Thursday, June 29, 2017

Facing the Prosperity Gospel Head On

My wife just introduced me to Patricia Roberts Miller today, whose blog on the prosperity gospel and just world hypothesis is well worth reading, as we all try to figure out how to respond to the deeper cultural & reactionary forces driving Trumpism.

Here is a link to her blog.

The premise for the prosperity gospel is that the existing hierarchy is intended and defended by god; it is just; it is easy to understand; there are only makers and takers and it is a violation of god's plan, therefore, to upset the current distribution to allow bad people to get good things (particularly for free).

Miller's central point is that calling those on the religious right hypocrites because they support eliminating health care for the poor misses the point.

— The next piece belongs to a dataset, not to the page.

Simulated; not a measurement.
{"formula": "CsBiGeTe3", "space_group": "P2_1/m", "property": "refractive index and optical absorption", "method": {"name": "r²SCAN with spin–orbit coupling, by independent particles, with the shift that would give HSE06's gap without the coupling, and without excitons, local fields or phonons", "program": "dft", "known_error": "In our tests it missed 15 measured gaps of compounds of Tl, Pb or Bi by 0.4 eV on average, mostly too low, and eight refractive indices were 4% too high."}, "notes": ["Each transition is smeared by 0.1 eV, which limits how well an onset is placed.", "The remaining notes are on the crystal's structure and ground state.", "The ground state's two gaps alone don't show whether spin–orbit coupling has inverted the bands.", "Without spin–orbit coupling, the gap in r²SCAN+rVV10 of a compound of Pb, Bi or Po can be far wider than the real one, as it is in PbTe and Bi₂Te₃.", "With spin–orbit coupling a gap in r²SCAN+rVV10 is usually too narrow, unless the bands are inverted, so it needn't be nearer the real one than the gap without."], "caution": "Some of these results are doubtful; see the notes after them.", "structure": {"cell": {"a": 9.616, "b": 4.301, "c": 12.33, "beta": 113.36}, "sites": [["Cs", "2e", 0.237, 0.25, 0.2874], ["Bi", "2e", 0.6287, 0.25, 0.1573], ["Ge", "2e", 0.1144, 0.25, 0.5478], ["Te", "2e", 0.1135, 0.25, 0.7646], ["Te", "2e", 0.6245, 0.25, 0.9075], ["Te", "2e", 0.6785, 0.25, 0.4274]], "relaxed_in": "r²SCAN+rVV10", "starting_structure": "a calculated one from the Alexandria database"}, "values": {"refractive_index_at_long_wavelengths": 3.56, "electronic_permittivity": 12.7, "refractive_index_at_589_nm": 3.82, "refractive_index_at_589_nm_by_polarisation": {"along b": 3.81, "at 24° from a": 3.66, "at 47° from c": 4.23}, "birefringence_at_long_wavelengths": 0.977, "birefringence_at_589_nm": 0.572, "abbe_number": null, "onset_of_direct_absorption_at_1_per_μm_eV": 1.1, "onset_above_band_gap_eV": 0.24, "onset_of_direct_absorption_at_10_per_μm_eV": 1.3, "direct_absorption_at_589_nm_per_μm": 30, "efficiency_of_an_ideal_solar_cell_0.5_μm_thick_by_direct_absorption_percent": 23.0}, "ground_state": {"method": "r²SCAN+rVV10", "program": "dft", "energy_above_hull_meV_per_atom": 21, "magnetic_order": "none"}, "notes_on_the_results": {"notes": ["Every transition is moved up by 0.26 eV, which without the coupling would make the least direct gap 1.40 eV, as in HSE06. The coupling narrows r²SCAN's least direct gap by 0.32 eV, to 0.82 eV, which the shift makes 1.08 eV. It narrows r²SCAN's band gap by 0.30 eV, and the same change turns the 1.16 eV in HSE06 into 0.86 eV.", "Some polarisation reaches 1 per μm at 1.08 eV, and at 1.30 eV all of them do, a spread of 0.22 eV. The first polarisation lies along b and the last at 29° from a, 90° apart.", "Up to 8 eV, the mean ε₂, smoothed by 0.1 eV, has a peak of 15 at 2.6 eV.", "Light of 589 nm lies above the direct gap, so the index there is the real part of a complex one, which we haven't tested and which can change fast with the wavelength. The mean index rises by 0.1716 from 656 to 486 nm, for an Abbe number of 16.4, which doesn't count, since the crystal absorbs at or near those wavelengths.", "Sunlight (AM1.5G) offers 52.1 mA/cm² above the band gap of 0.86 eV, of which a film 500 nm thick on a mirror, with no reflection at its front, absorbs 43.9 by direct transitions. With only the radiative loss of a perfect absorber with that gap, a film's efficiency would be 23.0%.", "Without the coupling, by the same functional and shift, absorption would reach 1 per μm at 1.48 eV, which is 0.32 eV above its band gap of 1.16 eV; the spread between polarisations would be 0.22 eV; at 589 nm the absorption would be 22 per μm and the index 3.78; a film's efficiency would be 23.9%."]}, "run_times": {"this_property": ["r²SCAN single point, 2 runs (12 atoms): 9 s (18 k-points) and 22 s (96 k-points) on 4 vCPUs (AMD EPYC).", "r²SCAN single point with band energies, 3 runs (12 atoms, 48 k-points): from 11 s (bands at 33 k-points) to 18 s (bands at 115 k-points) on 16 vCPUs (Intel Xeon), summing to 40 s.", "r²SCAN single point with band energies (12 atoms, 48 k-points, bands at 17 k-points): 15 s on 4 vCPUs (AMD EPYC).", "HSE06 single point with band energies (12 atoms, 48 k-points, bands at 6 k-points): 23 s on 32 vCPUs (AMD EPYC).", "r²SCAN+SOC single point with band energies (12 atoms, 40 k-points, with a search for the band edges over many further k-points): 48 s on 16 vCPUs (Intel Xeon).", "r²SCAN+SOC single point with independent-particle optics (12 atoms, 70 k-points, 560-point k-mesh for the optics, 330 bands): 12 min on 16 vCPUs (Intel Xeon).", "r²SCAN single point with independent-particle optics (12 atoms, 70 k-points, 560-point k-mesh for the optics, 165 bands): 1.8 min on 16 vCPUs (Intel Xeon).", "r²SCAN single point with independent-particle optics (12 atoms, 70 k-points, 165 bands, k·p interpolation between the k-points): 83 s on 4 vCPUs (AMD EPYC).", "Together these used 4.5 vCPU-hours."]}}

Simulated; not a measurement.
{"formula": "MgWO4", "space_group": "P2/c", "property": "lattice thermal conductivity", "of": {"temperature_K": 600}, "method": {"name": "the phonons' Boltzmann equation with three-phonon, four-phonon and isotope scattering, and wave-like tunnelling between branches, on forces from r²SCAN", "program": "The DFT code, phono3py 4.13 and FourPhonon 1.3, with our own scripts for the force constants", "known_error": "In our test of r²SCAN near 300 K on 7 crystals with such strongly damped phonons, it was typically a factor of 1.4 from the measured value, and mostly too low."}, "notes": ["The crystal is taken as perfectly ordered, and any mixing of its elements on one kind of site, as in a solid solution, would usually lower the conductivity, and greatly if their masses differ widely.", "The conductivity is a mean over directions, for the perfect lattice as it is at 0 K, whether or not that survives to this temperature.", "The force constants were fitted to the forces in 118 randomly displaced supercells, with Born charges found by perturbation theory with r²SCAN.", "The strongest bonds set the cubic forces' share, which says little of a loosely held atom.", "The carriers' medians are weighted by the heat that each mode carries, and that of the free path needn't be the product of the other two. These medians follow whichever modes still carry the heat, so more scattering can raise them.", "Branches are counted from the lowest at each wavevector.", "The phonons' mesh has 729 wavevectors, and a listed mode's share of the heat is that of all its equivalent wavevectors together. The modes nearest Γ also stand for the longer waves that the mesh misses, so their shares, and those of the lowest frequencies, depend on the mesh.", "Tunnelling between branches is in the conductivity, and is left out of the shares of the heat and of the medians.", "The grains' walls are taken to scatter every phonon. The values by axis within one grain have the bulk crystal's tunnelling.", "An element's sites are numbered in the order in which the structure lists them.", "Wavevectors q are in the reciprocal axes of the conventional cell.", "The values leave out spin–orbit coupling.", "The remaining notes are on the crystal's structure and ground state.", "A crystal with this formula and space group has been made, but this one began from another, predicted structure, and needn't have the same arrangement of atoms.", "In a wide-gap oxide of Ti, V, Nb, Ta, Mo or W, the gap in r²SCAN is typically 0 to 15% below the measured edge of absorption, by our tests."], "caution": "Some of these results are doubtful; see the notes after them.", "values": {"conductivity_W_per_m_K": 3.3, "conductivity_by_axis_W_per_m_K": {"a": 3.9, "b": 3.0, "c": 3.4}, "principal_conductivities_W_per_m_K": [3.0, 3.0, 3.9], "isotopically_pure_conductivity_W_per_m_K": 3.3, "conductivity_in_100_nm_grains_W_per_m_K": 2.8, "conductivity_by_axis_within_one_100_nm_grain_W_per_m_K": {"a": 3.2, "b": 2.5, "c": 2.8}, "frequency_below_which_heat_is_carried_in_100_nm_grains_cm-1": {"50%": 77, "90%": 429}, "percent_of_heat_by_the_lowest_three_branches_in_100_nm_grains": 61, "lattice_thermal_diffusivity_mm2_per_s": 1.1, "isochoric_heat_capacity_MJ_per_m3_K": 3.08, "heat_carriers": {"median_free_path_nm": 11, "median_speed_km_per_s": 2.6, "median_lifetime_ps": 4.0, "percent_of_heat_capacity_that_carries_half_the_heat": 1.3}, "frequency_below_which_heat_is_carried_cm-1": {"50%": 65, "90%": 350}, "percent_of_heat_by_frequency_cm-1": {"0 to 100": 66, "100 to 200": 15, "200 to 300": 7, "300 to 400": 3, "400 to 500": 1, "500 to 600": 1, "600 to 700": 1, "over 700": 5}, "percent_of_heat_by_branch": {"1": 24, "2": 21, "3": 23, "4": 3, "5": 3, "6": 3, "7 to 36": 23}, "modes_that_carry_the_most_heat": [{"branch": 2, "at": "q = (1/9, 1/9, −1/9)", "equivalent_wavevectors": 4, "frequency_cm-1": 28, "speed_km_per_s": 2.7, "lifetime_ps": 47, "percent_of_heat": 2.9}, {"branch": 3, "at": "q = (0, 0, 1/9)", "equivalent_wavevectors": 2, "frequency_cm-1": 36, "speed_km_per_s": 5.0, "lifetime_ps": 21, "percent_of_heat": 2.6}, {"branch": 3, "at": "q = (0, 1/9, 1/9)", "equivalent_wavevectors": 4, "frequency_cm-1": 53, "speed_km_per_s": 4.9, "lifetime_ps": 11, "percent_of_heat": 2.4}, {"branch": 1, "at": "q = (1/9, 1/9, 0)", "equivalent_wavevectors": 4, "frequency_cm-1": 27, "speed_km_per_s": 2.6, "lifetime_ps": 40, "percent_of_heat": 2.4}, {"branch": 3, "at": "q = (0, 1/9, 0)", "equivalent_wavevectors": 2, "frequency_cm-1": 40, "speed_km_per_s": 5.7, "lifetime_ps": 14, "percent_of_heat": 2.2}, {"branch": 3, "at": "q = (1/9, 0, −1/9)", "equivalent_wavevectors": 2, "frequency_cm-1": 44, "speed_km_per_s": 5.5, "lifetime_ps": 14, "percent_of_heat": 2.1}, {"branch": 3, "at": "q = (1/9, 0, 0)", "equivalent_wavevectors": 2, "frequency_cm-1": 45, "speed_km_per_s": 5.7, "lifetime_ps": 13, "percent_of_heat": 2.1}, {"branch": 2, "at": "q = (0, 0, 1/9)", "equivalent_wavevectors": 2, "frequency_cm-1": 20, "speed_km_per_s": 3.1, "lifetime_ps": 39, "percent_of_heat": 1.9}], "heat_capacity_weighted_anharmonic_linewidth_percent_of_frequency": 4.5, "cubic_forces_at_classical_thermal_displacements_percent_of_harmonic": 20, "four_phonon_percent_of_heat_carrying_phonons_scattering": 11, "tunnelling_percent_of_conductivity": 15}, "structure": {"cell": {"a": 5.428, "b": 5.452, "c": 5.526, "beta": 116.69}, "sites": [["Mg", "2e", 0, 0.1315, 0.25], ["W", "2f", 0.5, 0.6497, 0.25], ["O", "4g", 0.222, 0.1359, 0.6739], ["O", "4g", 0.3104, 0.3854, 0.349]], "relaxed_in": "r²SCAN", "starting_structure": "a calculated one from the Alexandria database"}, "ground_state": {"method": "r²SCAN", "program": "dft", "energy_above_hull_meV_per_atom": 51, "magnetic_order": "none"}, "notes_on_the_results": {"notes": ["The direction of the lowest principal value lies along b.", "The conductivity would be 12% higher without four-phonon scattering, and 1% lower in the relaxation-time approximation.", "Our own correction for the longest sound waves, which phono3py's mesh samples poorly, gives 10% of the conductivity.", "Tunnelling isn't calculated again for the mean values without four-phonon scattering, with one isotope of each element and in grains, but is held at 0.51 W/(m K).", "By the fitted force constants, the lowest optical mode at Γ is 95 cm⁻¹, with 68% of its kinetic energy on W and 30% on O (26% on O1); and the lowest mode of the waves that double the cell, at q = (0, 0, 1/2), is 62 cm⁻¹, with 67% of its kinetic energy on W and 23% on O (16% on O1).", "At 600 K its phonons are strongly damped. Heat then also shifts their frequencies, which is left out, and can change the value by a third or more.", "A separate calculation of its harmonic spectrum, by frozen waves, found no imaginary mode at its own wavevectors.", "The remaining notes are on the crystal's structure and ground state.", "The crystal lies 51 meV per atom above another structure of this formula, a measured one (COD 9013903) in space group P2/c too but 10% smaller in volume."]}, "run_times": {"this_property": ["Drawing of randomly displaced supercells: 2 s on 4 vCPUs (Intel Xeon).", "r²SCAN single point, 32 runs: from 10 s (48 atoms, 12 k-points) to 17 s (60 atoms, 2×2×2 k-mesh) on 16 vCPUs (AMD EPYC), summing to 6.8 min.", "r²SCAN single point, 90 runs: from 11 s (36 atoms, 12 k-points) to 29 s (48 atoms, 9 k-points) on 4 vCPUs (AMD EPYC), summing to 30 min.", "r²SCAN DFPT permittivity and Born charges with their ground state (12 atoms, 72 k-points, further k-points of its own for the field's response): 8 s on 16 vCPUs (AMD EPYC).", "phono3py and FourPhonon, phonon Boltzmann transport with three-phonon scattering and randomly sampled four-phonon processes, after a fit of force constants to given forces (12 atoms, 729 three-phonon q-points): 5.0 min on 16 vCPUs (AMD EPYC).", "Together these used 5.2 vCPU-hours."]}}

They are not hypocrites because they have constructed a belief system where that cold-heartedness is, in their eyes, what god intends.

So, we need to come up with a more effective response. Calling them hypocrites must be displaced by more effective ways of framing a response. Miller suggests we begin that work by first taking the time to understand the scriptural arguments behind the prosperity gospel, today and in the recent past.

Then the challenge is to find ways to think & talk about this that do not play into our opponents' hands (like framing this as 'you are a hypocrite').

For me, this pushes me to return to George Lakoff 's distinction between the strict fathers frame preferred by conservatives and the nurturing parent frame preferred by progressives...at least as one starting point for strategizing.

Miller also highlights the importance of seeing the weakness of their method, a deeper layer for this conflict.

If the method once produced a creed that supported slavery, even though they now denounce slavery but still use the same method, we need to see the deeper flaw in a method that starts from the premise that the existing power structure is what god intended and then searches the bible for language to support this at any point in time (language to support slavery in the past and language to support denying the poor health care today).